Spencer Ackerman, among others, has posted the details on President Obama’s announcement today of his planned timeline for withdrawing troops from Iraq.
This morning’s New York Times, though, had an ominous background description of the plan, attributed to “administration officials”:
The plan would maintain relatively high troop levels through Iraq’s parliamentary elections, to be held in December, before beginning in earnest to meet the August 2010 target for removing combat forces, the officials said.
. . . The withdrawal would start slowly, with 2 of the 14 American combat brigades now in Iraq pulling out before the December elections, officials said. After the transition to a new government, the withdrawal would accelerate early next year.
“The commanders are concerned about maximizing their numbers on the ground for as long as possible, at least until we get to the other side of the elections,” another senior official said.
Marc Lynch (neé Abu Aardvark) explains the problem with this plan:
Iraq’s Parliamentary elections have not yet been scheduled and don’t even have an electoral law, and according to a number of senior Iraqi politicians probably will not be held until March 2010 (not December 2009). That would then give the U.S. about five months to withdraw the bulk of the dozen combat brigades which would reportedly remain. And then, keep in mind that U.S. officials generally agree (correctly) that the most dangerous period of elections is actually in their aftermath, when disgruntled losers might turn to violence or other destabilizing measures. So the following month will likely not seem a good time either. So that would leave four months to move, what — 9 brigades? Did someone say precipitous? Good luck with that.
I’ve never been too worked up over debates about the size of a “residual force” after the U.S. withdraws the bulk of its troops from Iraq — in my view, that’s the last 25-30% of a process that will take on a logic of its own once it has begun. The important thing has been to begin the process.

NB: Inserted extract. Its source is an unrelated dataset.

compound; case; theory; remark; BE(Cu 2p3/2) relative to the Fermi edge with single-line experimental calibration [eV]; binding energy offset of the copper 2p3/2 photoemission peak from the substrate's own peak [eV]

For that exact reason, I’m worried now. As Lynch notes, this slow-starting withdrawal plan originated among folks (in the military and elsewhere) who were perfectly comfortable with not withdrawing from Iraq at all.
President Obama may think that he’s worked a compromise that has gotten those skeptics/opponents to buy into accepting a withdrawal. But when I see that John McCain is “cautiously optimistic” about Obama’s plan, I fear that they think they’ve lured him into a trap. Which means that someone is in for an unpleasant surprise.